→ **TASK ITEM**
Only one stretch of the records below should be repeated. It starts with the line containing "Ca$_3$TiO$_5$ & I4/mcm" and goes on through the line containing "0.336 GPa & - \\", exactly as written.

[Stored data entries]
....

Simulation summary

Crystal & Space group & System & Theory & Result & measured \\
\hline
InGaPSb & Pmm2 & -2.4% biaxial strain in the (100) plane & PBE & cell volume per atom 27.2 Å3/atom & - \\
CuMg$_4$As$_3$ & P$\bar{6}$m2 & - & PBE+D3 & density of states within about 0.2 eV of the Fermi energy 0.167 states/eV per atom & - \\
Mg$_9$Tb$_{11}$Ni$_4$ & Cmmm & - & PBE & cell volume per atom 24.4 Å3/atom & - \\
ordered In$_{0.25}$Ga$_{0.25}$Al$_{0.5}$N & I-4 & -2.4% strain applied along the [100] axis & LDA & lowest Γ-point phonon frequency excluding acoustic modes (imaginary reported as negative) 176.9 cm-1; average electronic part of the relative permittivity 5.498; directionally averaged long-wavelength refractive index 2.345 & - \\
Ti$_3$Si$_3$N$_8$ & P$\bar{6}$ & - & PET-OMAD-S+D3(BJ) (machine-learned potential) & compression modulus 177 GPa & - \\
In$_2$SeS & R3m & - & LDA & formation energy -0.53 eV atom⁻¹ & - \\
Al$_5$P$_3$As$_2$ & R3m & - & PBEsol & cell volume per atom 21.4 Å3/atom & - \\
Ba3HfTi2O9 & Pmm2 & -0.8% uniaxial strain along [010] & r2SCAN & cell volume per atom 13.5 Å3/atom & - \\
AlSb & F-43m & - & optB86b-vdW & Voigt–Reuss–Hill shear modulus 28.38 GPa; Hill Young's modulus E$_H$ 72.00 GPa; stiffness matrix element C11 77.96 GPa; stiffness matrix element C12 38.73 GPa; stiffness matrix element C44 36.36 GPa & shear modulus = 31.1 GPa (zincblende, isotropic polycrystal average), Young's modulus = 83 GPa (polycrystal, 298 K), C11 = 87.69 GPa (zinc blende, 300 K), C12 = 44.2 GPa (ZnS type, single crystal, adiabatic), C44 = 41.55 GPa (sphalerite, 300 K, ultrasonic wave propagation) \\
TiPdSi$_2$ & Pmc2$_1$ & - & PBE & formation energy -0.49 eV atom⁻¹ & - \\
3R-WS2 & R3m & at 3 GPa & MACE-MPA-0+D3(BJ) (machine-learned potential) & cell volume per atom 16.8 Å3/atom & WS2 (R3m) at ambient pressure: volume = 17.74 Å³/atom (diffraction) \\
Li$_2$Nb$_3$S$_6$Te & Amm2 & - & PET-OMAD-S (machine-learned potential) & lowest Γ-point phonon frequency excluding acoustic modes (imaginary reported as negative) 45.26 cm-1 & - \\
Cr3Se4 & C2/m & on the lattice of Cr3Te4 & PBE & ⟨d$_{NN}$⟩ 2.645 Å; mean distance between the Se site and its first-shell neighbors 2.744 Å & - \\
lead(II) oxide & - & sheet & HSE06 & electron affinity (EA) 1.77 eV & - \\
VPtS$_2$Se$_2$ & P3m1 & - & PBE+D3(BJ) & cell volume per atom 19.2 Å3/atom & - \\
face-centered cubic yttrium & - & - & PBEsol & density 4.805 g cm⁻³; ⟨d$_{NN}$⟩ 3.516 Å; a 4.972 Å; mean Y-site bond distance (CN = 12) 3.516 Å & Y (P63/mmc): density = 4.457 g/cm³ (given as specific gravity) \\
Ca$_3$TiO$_5$ & I4/mcm & - & MACE-MPA-0 (machine-learned potential) & lowest Γ-point phonon frequency excluding acoustic modes (imaginary reported as negative) -156.3 cm-1 & - \\
YTlO$_3$ & R32 & - & r2SCAN+D3(BJ) & lowest Γ-point phonon frequency excluding acoustic modes (imaginary reported as negative) 104.9 cm-1 & - \\
zinc metasilicate & R32 & +4.5% uniaxial strain along [11-20] & MACE-MPA-0 (machine-learned potential) & cell volume per atom 9.3 Å3/atom & unstrained ZnSiO3 (C2/c): volume = 11.05 Å³/atom (diffraction) \\
pyrite-type palladium disulfide & Pa$\bar{3}$ & - & PBE+D3(BJ) & density of states within about 0.4 eV of the Fermi energy 0.563 states/eV per atom; ΔE relative to Pbca 15.65 meV per atom & - \\
GeBi$_2$Sb$_2$Te$_7$ & P$\bar{3}$m1 & +0.5% biaxial strain in the (0001) plane & rev-vdW-DF2 & strain energy per atom 0.287 meV per atom; ⟨σ$_∥$⟩ (tension positive) 0.336 GPa & - \\
ScGa$_3$Al$_4$N$_8$ & Cm & - & r2SCAN & density 4.368 g cm⁻³; ⟨d$_{NN}$⟩ 1.910 Å; a 21.17 Å; unit-cell edge length b 3.183 Å; cell parameter along the c axis 5.542 Å; lattice angle β of the conventional cell 105.2 ° & - \\
Zn$_3$InScO$_6$ & R3m & - & MACE-MPA-0+D3(BJ) (machine-learned potential) & formation energy -2.02 eV atom⁻¹ & - \\
beryllium carbide & Fm$\bar{3}$m & -1.5% uniaxial strain along [110] & PW91 & calculated electronic band gap 1.15 eV & - \\
Sn$_4$Ge$_2$SeTe$_5$ & P3m1 & +3% biaxial strain in the (0001) plane & PBEsol & cell volume per atom 29.4 Å3/atom & - \\
NiAs-type manganese selenide & - & -1% biaxial strain in the (0001) plane & LDA & maximum spin magnetic moment on a single atom 3.869 μB; strain energy per atom 1.264 meV per atom; ⟨σ$_∥$⟩ (tension positive) -1.159 GPa & - \\
zinc-blende GaP & F-43m & - & r2SCAN+D3(BJ)-ATM & static dielectric constant 11.3 & static permittivity = 11.1 (zincblende, 300 K) \\
SnSi4C5 & P3m1 & - & PET-MAD-S 1.6 (machine-learned potential) & cell volume per atom 11.5 Å3/atom & - \\
InGa3As4 & Amm2 & - & r2SCAN & lowest Γ-point phonon frequency excluding acoustic modes (imaginary reported as negative) 49.05 cm-1 & - \\
Ni$_2$GeSi & Pmn2$_1$ & - & revPBE & density of states within about 0.2 eV of the Fermi energy 0.279 states/eV per atom & - \\
Ti2NbTa2C5 & R3m & -1.5% uniaxial strain along [0001] & PBEsol & cell volume per atom 10.5 Å3/atom & - \\
RbAu5 & P6/mmm & on the lattice of KAu5 & SCAN & density of states within about 0.2 eV of the Fermi energy 0.199 states/eV per atom & - \\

....

→ **TASK OUTPUT**
Ca$_3$TiO$_5$ & I4/mcm & - & MACE-MPA-0 (machine-learned potential) & lowest Γ-point phonon frequency excluding acoustic modes (imaginary reported as negative) -156.3 cm-1 & - \\
YTlO$_3$ & R32 & - & r2SCAN+D3(BJ) & lowest Γ-point phonon frequency excluding acoustic modes (imaginary reported as negative) 104.9 cm-1 & - \\
zinc metasilicate & R32 & +4.5% uniaxial strain along [11-20] & MACE-MPA-0 (machine-learned potential) & cell volume per atom 9.3 Å3/atom & unstrained ZnSiO3 (C2/c): volume = 11.05 Å³/atom (diffraction) \\
pyrite-type palladium disulfide & Pa$\bar{3}$ & - & PBE+D3(BJ) & density of states within about 0.4 eV of the Fermi energy 0.563 states/eV per atom; ΔE relative to Pbca 15.65 meV per atom & - \\
GeBi$_2$Sb$_2$Te$_7$ & P$\bar{3}$m1 & +0.5% biaxial strain in the (0001) plane & rev-vdW-DF2 & strain energy per atom 0.287 meV per atom; ⟨σ$_∥$⟩ (tension positive) 0.336 GPa & - \\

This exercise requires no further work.